Ahem. I do believe that somewhere in the Rules Of Nice & Proper Food Blogging it clearly states that phrases such as "we live across the street from the docks!" (especially if such phrases end with an exclamation point) are, in fact, ILLEGAL. Because it's just not, you know, fair.

The Scallops looks almost sensual.. very very mouth watering

OMG, that looks and sounds totally spectacular. I just adore scallops and these look seared to perfection, plus the combination of tastes sounds sublime. And yes, I second the fact that mentioning getting fresh scallops at the docks across the road from your house is totally, utterly unethical and shouldn't be allowed ;-)

Stephen, just ignore all those jealous people. I for one love to live vicariously through your posts. And this one is particularly gorgeous.

Thanks for sharing.

I had almost given up on attempting scallops at home. They rarely delivered the flavor I was after and did not produce that beautiful caramelized crust I wanted. Then alas, a friend and professional chef educated me about wet vs. dry.

Wet scallops are commonly treated with Phosphates which is a preservative. When scallops are soaked in phosphates, they absorb water making them weigh more and thereby costing you more. (Take in mind, that you are paying for added water.) The absorbed water evaporates during cooking and, in turn, shrinks your scallops leaving them smaller, dry and somewhat tasteless. Furthermore, the added water does not let scallops brown properly during cooking.

Dry scallops are all wild and natural. They are not treated with any chemicals whatsoever. They are harvested directly from the ocean, shucked on deck, then immediately frozen on the boat to capture their quality. Dry scallops caramelize naturally during cooking to a golden brown color that is very attractive when serving.
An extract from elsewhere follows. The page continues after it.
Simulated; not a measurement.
{"formula": "InAl3(BO3)4", "space_group": "R32", "property": "lattice thermal conductivity", "of": {"temperature_K": 300}, "method": {"name": "the phonons' Boltzmann equation with three-phonon, four-phonon and isotope scattering, and wave-like tunnelling between branches, on forces from r²SCAN", "program": "The DFT code, phono3py 4.13 and FourPhonon 1.3, with our own scripts for the force constants", "known_error": "In our test of r²SCAN near 300 K on 44 crystals that are bonded in three dimensions, it lay typically 13% above single crystals' measured values and 50% above polycrystals', and one in ten was off by a factor of 2."}, "notes": ["The conductivity is a mean over directions, for the perfect lattice as it is at 0 K, whether or not that survives to this temperature.", "The force constants were fitted to the forces in 70 randomly displaced supercells, with Born charges found by perturbation theory with r²SCAN.", "The strongest bonds set the cubic forces' share, which says little of a loosely held atom.", "The carriers' medians are weighted by the heat that each mode carries, and that of the free path needn't be the product of the other two. These medians follow whichever modes still carry the heat, so more scattering can raise them.", "Branches are counted from the lowest at each wavevector.", "The phonons' mesh has 375 wavevectors, and a listed mode's share of the heat is that of all its equivalent wavevectors together. The modes nearest Γ also stand for the longer waves that the mesh misses, so their shares, and those of the lowest frequencies, depend on the mesh.", "Tunnelling between branches is in the conductivity, and is left out of the shares of the heat and of the medians.", "The crystal is taken as perfectly ordered, and any mixing of its elements on one kind of site, as in a solid solution, would usually lower the conductivity, and greatly if their masses differ widely.", "An element's sites are numbered in the order in which the structure lists them.", "Wavevectors q are in the reciprocal axes of the conventional cell.", "The remaining notes are on the crystal's structure and ground state.", "The gap in r²SCAN is typically 20 to 30% too narrow, by our tests."], "values": {"conductivity_W_per_m_K": 10, "conductivity_by_axis_W_per_m_K": {"a": 9.9, "b": 9.9, "c": 11}, "isotopically_pure_conductivity_W_per_m_K": 10, "conductivity_in_100_nm_grains_W_per_m_K": 6.8, "conductivity_by_axis_within_one_100_nm_grain_W_per_m_K": {"a": 6.5, "b": 6.5, "c": 7.4}, "frequency_below_which_heat_is_carried_in_100_nm_grains_cm-1": {"50%": 166, "90%": 357}, "percent_of_heat_by_the_lowest_three_branches_in_100_nm_grains": 42, "lattice_thermal_diffusivity_mm2_per_s": 3.7, "isochoric_heat_capacity_MJ_per_m3_K": 2.74, "heat_carriers": {"median_free_path_nm": 29, "median_speed_km_per_s": 4.2, "median_lifetime_ps": 7.3, "percent_of_heat_capacity_that_carries_half_the_heat": 0.84}, "frequency_below_which_heat_is_carried_cm-1": {"50%": 96, "90%": 309}, "percent_of_heat_by_frequency_cm-1": {"0 to 50": 16, "50 to 100": 37, "100 to 150": 8, "150 to 200": 18, "200 to 250": 5, "250 to 300": 5, "300 to 350": 4, "350 to 400": 2, "400 to 450": 2, "over 450": 3}, "percent_of_heat_by_branch": {"1": 19, "2": 24, "3": 16, "4": 9, "5": 7, "6": 6, "7 to 60": 19}, "modes_that_carry_the_most_heat": [{"branch": 2, "at": "q = (1/5, 0, 0)", "equivalent_wavevectors": 6, "frequency_cm-1": 49, "speed_km_per_s": 5.7, "lifetime_ps": 46, "percent_of_heat": 9.7}, {"branch": 3, "at": "q = (1/5, 0, 0)", "equivalent_wavevectors": 6, "frequency_cm-1": 82, "speed_km_per_s": 8.1, "lifetime_ps": 15, "percent_of_heat": 6.3}, {"branch": 3, "at": "q = (0, 0, 1/5)", "equivalent_wavevectors": 2, "frequency_cm-1": 75, "speed_km_per_s": 7.2, "lifetime_ps": 33, "percent_of_heat": 4.7}, {"branch": 2, "at": "q = (1/5, 0, 1/5)", "equivalent_wavevectors": 6, "frequency_cm-1": 67, "speed_km_per_s": 4.5, "lifetime_ps": 32, "percent_of_heat": 4.0}, {"branch": 1, "at": "q = (1/5, 0, 0)", "equivalent_wavevectors": 6, "frequency_cm-1": 36, "speed_km_per_s": 4.3, "lifetime_ps": 32, "percent_of_heat": 3.7}, {"branch": 1, "at": "q = (1/5, 0, 1/5)", "equivalent_wavevectors": 6, "frequency_cm-1": 56, "speed_km_per_s": 4.4, "lifetime_ps": 30, "percent_of_heat": 3.7}, {"branch": 2, "at": "q = (0, 1/5, 1/5)", "equivalent_wavevectors": 6, "frequency_cm-1": 67, "speed_km_per_s": 4.5, "lifetime_ps": 21, "percent_of_heat": 2.8}, {"branch": 1, "at": "q = (0, 1/5, 1/5)", "equivalent_wavevectors": 6, "frequency_cm-1": 66, "speed_km_per_s": 4.8, "lifetime_ps": 17, "percent_of_heat": 2.5}], "heat_capacity_weighted_anharmonic_linewidth_percent_of_frequency": 1.1, "cubic_forces_at_classical_thermal_displacements_percent_of_harmonic": 11, "four_phonon_percent_of_heat_carrying_phonons_scattering": 4, "tunnelling_percent_of_conductivity": 6}, "structure": {"cell": {"a": 9.249, "c": 7.129}, "sites": [["In", "3a", 0, 0, 0], ["Al", "9d", 0.556, 0, 0], ["B", "3b", 0, 0, 0.5], ["B", "9e", 0.446, 0, 0.5], ["O", "9e", 0.5932, 0, 0.5], ["O", "9e", 0.8513, 0, 0.5], ["O", "18f", 0.0324, 0.2145, 0.1828]], "relaxed_in": "r²SCAN", "starting_structure": "a calculated one from the Alexandria database"}, "ground_state": {"method": "r²SCAN", "program": "dft", "energy_above_hull_meV_per_atom": 10, "magnetic_order": "none"}, "notes_on_the_results": {"notes": ["The conductivity would be 4% higher without four-phonon scattering, and unchanged in the relaxation-time approximation.", "Our own correction for the longest sound waves, which phono3py's mesh samples poorly, gives 15% of the conductivity.", "The grains' walls are taken to scatter every phonon. The conductivity in grains includes 0.66 W/(m K) of tunnelling, which was calculated again with the walls' scattering added to the modes' widths. The values by axis within one grain include tunnelling.", "Tunnelling isn't calculated again for the mean values without four-phonon scattering and with one isotope of each element, but is held at 0.66 W/(m K).", "By the fitted force constants, the lowest optical mode at Γ is 118 cm⁻¹, moving the atoms mostly along c, with 57% of its kinetic energy on In and 31% on O (15% on O1 and 10% on O3); and the lowest mode of the waves that double the cell, at q = (1/2, 0, 1/2), is 98 cm⁻¹, with 78% of its kinetic energy on In and 14% on O (11% on O3). A mode can be low because its atoms are heavy, so these shares needn't show which atom is held most loosely.", "A separate calculation of its harmonic spectrum, by frozen waves, found no imaginary mode at its own wavevectors."]}, "run_times": {"this_property": ["Drawing of randomly displaced supercells: 2 s on 4 vCPUs (AMD EPYC).", "r²SCAN single point, 12 runs: from 11 s to 20 s (both of those: 60 atoms, 2×2×2 k-mesh) on 4 vCPUs (AMD EPYC), summing to 2.9 min.", "r²SCAN single point, 62 runs: from 4 s (60 atoms, 12 k-points) to 18 s (100 atoms, 12 k-points) on 16 vCPUs (AMD EPYC), summing to 10 min.", "r²SCAN DFPT permittivity and Born charges with their ground state (20 atoms, 4×4×4 k-mesh, further k-points of its own for the field's response): 8 s on 16 vCPUs (AMD EPYC).", "phono3py and FourPhonon, phonon Boltzmann transport with three-phonon scattering and randomly sampled four-phonon processes, after a fit of force constants to given forces (20 atoms, 375 three-phonon q-points): 4.9 min on 16 vCPUs (AMD EPYC).", "Together these used 4.3 vCPU-hours."]}}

Hi Ric...Thanks for your thoughtful and informative made me realize that Ive never addressed this issue on the blog and I will correct that. Where I live (Maine) the fish market must disclose whether the scallops are wet or dry and I never accept the wet ones. Also, since I live a few hundred yards from the docks we are able to get day-boat scallops, which come in freshdaily(not frozen) during scallop season. I guess this is one of the reasons I come back so often with scallop recipes!